Starting with the line that contains "AgNiAu2 (space group" and stopping after the line that contains "Ga2AlPSb2 (space group", return each line below exactly as written, with no others.

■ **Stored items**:

====

SrGeS3 (space group R32) was studied in GGA-PBEsol (remark: doubtful), where its DOS near EF (about ±0.2 eV) equals 0.070 states/eV per atom.

Within AM05, B2 CoFe (space group Pm-3m) is found to have a DOS near EF (about ±0.2 eV) of 0.692 states/eV per atom, an average band velocity magnitude at EF of 3.460 10⁵ m/s, a spin polarization ratio near the Fermi energy of -59.20 % and a largest on-site spin moment of 2.715 Bohr magnetons. Experiment gives it an ordered moment of 2.9 μB (for Fe).

Ta3W2N5 (space group Amm2) was studied in LDA, where its DOS near EF (about ±0.2 eV) equals 0.344 states/eV per atom.

Within RPBE, Mn3AlC (space group Pm-3m) is found to have a DOS near EF (about ±0.2 eV) of 0.841 states/eV per atom, a spin polarization ratio near the Fermi energy of -40.05 % and a largest on-site spin moment of 1.437 Bohr magnetons. In the lab, it shows an ordered moment of 1.25 μB (perovskite type, for Mn).

Within PBE+D3(BJ), HfTiPtSe6 (space group P3m1) ((0001)-plane biaxial strain: +3%) (remark: doubtful) is found to have a DOS near EF (about ±0.2 eV) of 0.258 states/eV per atom.

Within TPSS, FeCoNi2 (space group F-43m) (under 9 GPa pressure) is found to have a DOS near EF (about ±0.2 eV) of 1.032 states/eV per atom, an average band velocity magnitude at EF of 2.397 10⁵ m/s, a spin polarization ratio near the Fermi energy of -69.26 % and a largest on-site spin moment of 2.669 Bohr magnetons.

C3Ge3Si4 (space group Imm2) was studied in r²SCAN, where its DOS near EF (about ±0.2 eV) equals 0.179 states/eV per atom.

cadmium silicon phosphide (space group P3m1) was studied in r²SCAN, where its DOS near EF (about ±0.2 eV) equals 0.303 states/eV per atom and its average band velocity magnitude at EF equals 3.676 10⁵ m/s.

TaRuIrCo (space group Pmmm) (ε = +3.6% along [010], all other strain components zero) was studied in vdW-DF-cx, where its DOS near EF (about ±0.2 eV) equals 0.923 states/eV per atom and its average band velocity magnitude at EF equals 3.662 10⁵ m/s.

Within PW91, a sheet of VNI is found to have a DOS near EF (about ±0.2 eV) of 1.011 states/eV per atom.

Within WC, nickel (space group Fm-3m) is found to have a DOS near EF (about ±0.2 eV) of 1.698 states/eV per atom, an average band velocity magnitude at EF of 2.816 10⁵ m/s, a spin polarization ratio near the Fermi energy of -79.29 % and a largest on-site spin moment of 0.687 Bohr magnetons. In experiments on Ni (Fm-3m), the ordered moment is 0.62 μB (for Ni, neutron scattering).

AgNiAu2 (space group Pmm2) (under 16 GPa pressure) was studied in r²SCAN, where its DOS near EF (about ±0.2 eV) equals 0.622 states/eV per atom and its average band velocity magnitude at EF equals 4.392 10⁵ m/s.

Ga2AlPSb2 (space group P3m1) was studied in GGA-PBE, where its DOS near EF (about ±0.2 eV) equals 0.051 states/eV per atom.

Al3N2Sb (space group P3m1) was studied in GGA-PBEsol (remark: doubtful), where its DOS near EF (about ±0.2 eV) equals 0.169 states/eV per atom.

Within GGA-PBEsol, CoCuSn8 (space group C222) (cell parameters taken from CoAuSn8) is found to have a DOS near EF (about ±0.2 eV) of 0.383 states/eV per atom.

Within GGA-PBEsol, HfTa2W2C5 (space group Imm2) (ε = +2.4% along [010], all other strain components zero) is found to have a DOS near EF (about ±0.2 eV) of 0.409 states/eV per atom, an E_strain of 12.50 meV per atom and a uniaxial tensile stress (negative in compression) of 14.91 GPa.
First-principles data

Task: estimate the vdW-DF3-opt2 result for PdNb2Te6 (space group C2/m, #12).
Answer: average volume per atom 26.9 Å3/atom

Task: estimate the r2SCAN+D3(BJ) result for Hf2SSe2Te (space group P3m1, #156).
Answer: density of states within about 0.2 eV of the Fermi energy 0.127 states/eV per atom

Task: estimate the MACE-MPA-0+D3(BJ) (machine-learned potential) result for Sr6SiGeO2 (space group Imm2, #44).
Answer: E_f -1.52 eV/atom

Task: estimate the evGW0@r2SCAN result for wolframite-type indium niobate.
Answer: theoretical energy gap 5.09 eV

Task: estimate the TPSSh result for Au2MgSiTe4 (space group I-4, #82).
Answer: theoretical smallest direct gap 0.791 eV

Q: What does MACE-MPA-0 (machine-learned potential) give for CsKOsO4 (space group I-4, #82)?
A: The Voigt–Reuss–Hill shear modulus is 3.33 GPa, the Young's modulus E in the Hill approximation is 9.41 GPa, the c11 is 33.73 GPa, the c12 is 15.09 GPa, the c13 is 12.42 GPa and the c33 is 22.30 GPa.

Task: estimate the PBEsol result for Nb2W3C2N3 (space group P-6m2, #187).
Answer: density of states within about 0.2 eV of the Fermi energy 0.265 states/eV per atom, Voigt–Reuss–Hill shear modulus 219.2 GPa, Young's modulus E in the Hill approximation 548.3 GPa, c11 643.3 GPa, c12 233.2 GPa and c13 186.6 GPa

Task: estimate the PBEsol result for AgGaSe2O8 (space group C2/m) (-3% biaxial strain in the (001) plane).
Answer: strain energy per atom 10.13 meV atom⁻¹ and average in-plane stress (σxx + σyy)/2 (tensile > 0) -4.132 GPa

formula & symmetry & system & theory & remark & result \\
\hline
a-In–Ga–Zn–O with cation ratio In:Ga:Zn = 5:1:3 & - & O atom (bonded to 1 Ga and 3 Zn at 1.88 to 2.04 Å), melt-quench model no. 2, without defects & HSE06 on r2SCAN geometries & such values missed their lab check; a learned potential made the glass & ¹⁷O quadrupole coupling constant (C_Q) -1.67 MHz \\
α-AlF$_3$(11$\bar{2}$0) & - & reaction Al* + 3 F* + 2 Hhfac(g) → Al vacancy + AlF(hfac)2(g) + 2 HF(g) at a top Al atom (originally bonded to 5 F), 1.39 nm^2 surface supercell & r2SCAN+rVV10 & this method missed its lab check on which materials etch & total reaction energy per atom removed 3.21 eV \\
outward migration of fluorine at the Mo(321) stepped surface & - & 1.8 × 10¹⁴ F atoms/cm², migration from the most favorable site 2.15–4.3 Å deep to the most favorable one no deeper than 2.15 Å & RPBE on rescaled rev-vdW-DF2 geometries & not checked against measurements & overall barrier height excluding zero-point energy 0.20 eV \\
wet chemical oxidation of the Si-Si bond in silicon (cluster model Si(SiH$_3$)F$_2$-SiH$_3$) by aqueous HO$_2$⁻ & - & 3 additional explicit water molecules, 1 M etchant, stepwise oxidation & LC-ωPBE-D3(BJ)/SMD//B3LYP-D4 & this method missed its lab check; the change with temperature is unreliable & log10 of the pseudo-first-order Eyring rate constant per bond in s⁻¹ at 80 °C and 1 mol/L etchant 6.3 \\
YAl3N4 & Cm & Co on Al's site, an ordered alloy, on the 2a site with 4 N neighbours at a mean 1.96 Å & DFT (r2SCAN) & - & Co local moment for q = +1 (PAW sphere) 2.85 μ_B; Co local moment for q = 0 (PAW sphere) 2.74 μ_B; Co local moment for q = -1 (PAW sphere) 2.48 μ_B; Co local moment for q = -2 (PAW sphere) 1.98 μ_B \\
ScBr$_3$* + H* -> ScBr$_2$* + HBr* on Al/Sc-terminated Al$_3$Sc (111) & - & - & optB88-vdW//rev-vdW-DF2 & this method puts whole depositions too far uphill & Δ$_r$E for separately adsorbed species 2.63 eV \\
carbon (C) & #227 & nitrogen on a lattice site (N$_\text{C}$), net charge +1 e & DFT-PBEsol & - & nearest-neighbor N–C distance (4 C atoms) 1.55 Å; N–C bond-stretching force constant (4 nearest C neighbours) 6.3 eV/Å² \\
an N dangling bond (backed by two Si) near the interface of Si3N4 on the polar faces of Al0.25Ga0.75N & - & 1.8 Å into the amorphous Si3N4 from interface 2, the N face, (000-1), of Al0.25Ga0.75N against Si3N4, total charge 0, reaction: among the atoms of N• + H2, a step that breaks N-H and N-H and forms N-Si, N-H and Si-H & LC-ωPBE + transition-state theory with a kT/h prefactor & one path at one site in one model; a more direct path may be much lower; the dangling bond's spin starts on another atom; more than one step, with one saddle converged; the products have a lower arrangement; not checked against measurements & log10(k$_{rev}$/s⁻¹) with zero-point energy correction at 125 °C 10.9; log10(k$_{rev}$/s⁻¹) with zero-point energy correction at 400 °C 12.0 \\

First-principles data

TaHfSi in Ima2 | PET-OMAD-S (machine-learned potential) | average volume per atom: 16.9 A^3/atom
BiAuS₂ in Amm2 | PBEsol | average volume per atom: 21.3 A^3/atom
BeNaSb in P6₃/mmc | PBEsol+D3 | average volume per atom: 21.9 A^3/atom; vs measured: volume 23.10 Å³/atom (diffraction)
spinel Ga₂MnO₄ | PBEsol | average volume per atom: 10.7 A^3/atom
Mn2Fe3 in Fmmm, -1.2% uniaxial strain along [010] | PBEsol | average volume per atom: 10.7 A^3/atom
Nb₄CN₃ in Cmmm | SevenNet-0 (machine-learned potential) | average volume per atom: 11.2 A^3/atom
Cd2Zn3S3Te2 in R3m, +0.5% biaxial strain in the (11-20) plane | Stillinger-Weber (force field) | average volume per atom: 25.1 A^3/atom
Zn₂SeTe in P3m1 | SevenNet-l3i5 (machine-learned potential) | average volume per atom: 26.7 A^3/atom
With PET-OMat-S (machine-learned potential), we obtain for the neutral silicon self-interstitial in CdZnSiO4 [I212121, #24] (28-site supercell, all Δμ = 0 relative to the elemental phases) a defect formation energy of 2.80 eV. With DFT-LDA, we obtain for chalcopyrite CdGeAs2(1 1 0) (t_film = 4.2 Å) a calculated band gap of 0.92 eV. In the lab, bulk CdGeAs2 (I-42d) shows a band gap of 0.53 eV. With RPBE, we obtain for N substituting for Si (next to 1 C) in Si7C [P-43m] (1 in 28) (remark: doubtful: it includes the strain energy of another functional's geometry) a substitution energy of -0.85 eV. With DFT (PBE), we obtain for SrPbO3 [Cmcm, #63] an energy of formation of -1.70 eV/atom. Experimentally, SrPbO3 (Pnma) has a formation enthalpy of -949.4 kJ/mol, or -1.968 eV/atom (powder, 298.15 K, isoperibol solution calorimetry in 6M HCl). With DFT (PBEsol), we obtain for CdMgZn2O4 [Amm2] a mean electron mass of 0.17 m_e. Calculations on a free-standing 2D crystal of InSb3Se3TeS2 with DFT (PBEsol) (remark: doubtful) yield an ionization energy of 5.34 eV. With DFT (PBE), we obtain for Ca substituting for In in a sheet of BiInSe3 (under -0.8% of biaxial strain in its plane, 1 in 7) a lattice constant a of 4.068 Å, a height between the outermost atoms of 6.897 Å, a mean distance from the doped site to its 6 nearest neighbours of 2.951 Å and a change in area per atom of 0.000 %. With DFT (r2SCAN), we obtain for strontium replacing lanthanum in LaY3Se4 [Pm-3m, #221] (with 12.5% strontium) a lattice constant a of 5.859 Å, a mean distance from the doped site to its 6 nearest neighbours of 2.915 Å and a change in volume per atom of 0.150 %. Calculations on ZrTi2FeNi2(0 1 0) [P21/m, #11] (t_film = 6.2 Å) with DFT (PBE) (remark: doubtful) yield a work function of 3.84 eV. Calculations on bromine replacing sulfur (next to 5 Pb and 1 Sn) in Pb5SnS3Se3 [P1, #1] (1 in every 6 substituted) with SCAN (remark: doubtful: it includes the strain energy of another functional's geometry) yield a substitution energy of 0.20 eV. Calculations on SrAgSeF(1 0 0) [P4/nmm, #129] (t_film = 8.4 Å) with DFT (PBE) yield a calculated band gap of 0.78 eV. Calculations on In [Fm-3m] with DFT (PBE) yield a volume of 27.1 Å³/atom. As measured, In (I4/mmm) has a volume of 26.14 Å³/atom (diffraction). Calculations on rock-salt BaTe(1 1 0) [Fm-3m, #225] (t_film = 4.9 Å) with DFT (PBE) yield an ionization energy of 4.11 eV. In the lab, BaTe (cubic, Fm-3m) shows an ionisation energy of 4.8 eV (298 K, photoelectric threshold). With DFT (r2SCAN), we obtain for CaPbHf2O6 [Pmm2, #25] (remark: doubtful: it includes the strain energy of another functional's geometry) an energy of formation of -3.24 eV/atom. Calculations on WN2(11-20) [P-6m2, #187] (t_film = 4.3 Å) with DFT-LDA (remark: doubtful: it includes the strain energy of another functional's geometry) yield a surface energy of 3.94 J/m2. Calculations on NaLaO2(11-20) [R-3m, #166] (t_film = 7.3 Å) with DFT-LDA yield a calculated smallest direct gap of 2.548 eV.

====

■ **Response to this exercise**:
AgNiAu2 (space group Pmm2) (under 16 GPa pressure) was studied in r²SCAN, where its DOS near EF (about ±0.2 eV) equals 0.622 states/eV per atom and its average band velocity magnitude at EF equals 4.392 10⁵ m/s.

Ga2AlPSb2 (space group P3m1) was studied in GGA-PBE, where its DOS near EF (about ±0.2 eV) equals 0.051 states/eV per atom.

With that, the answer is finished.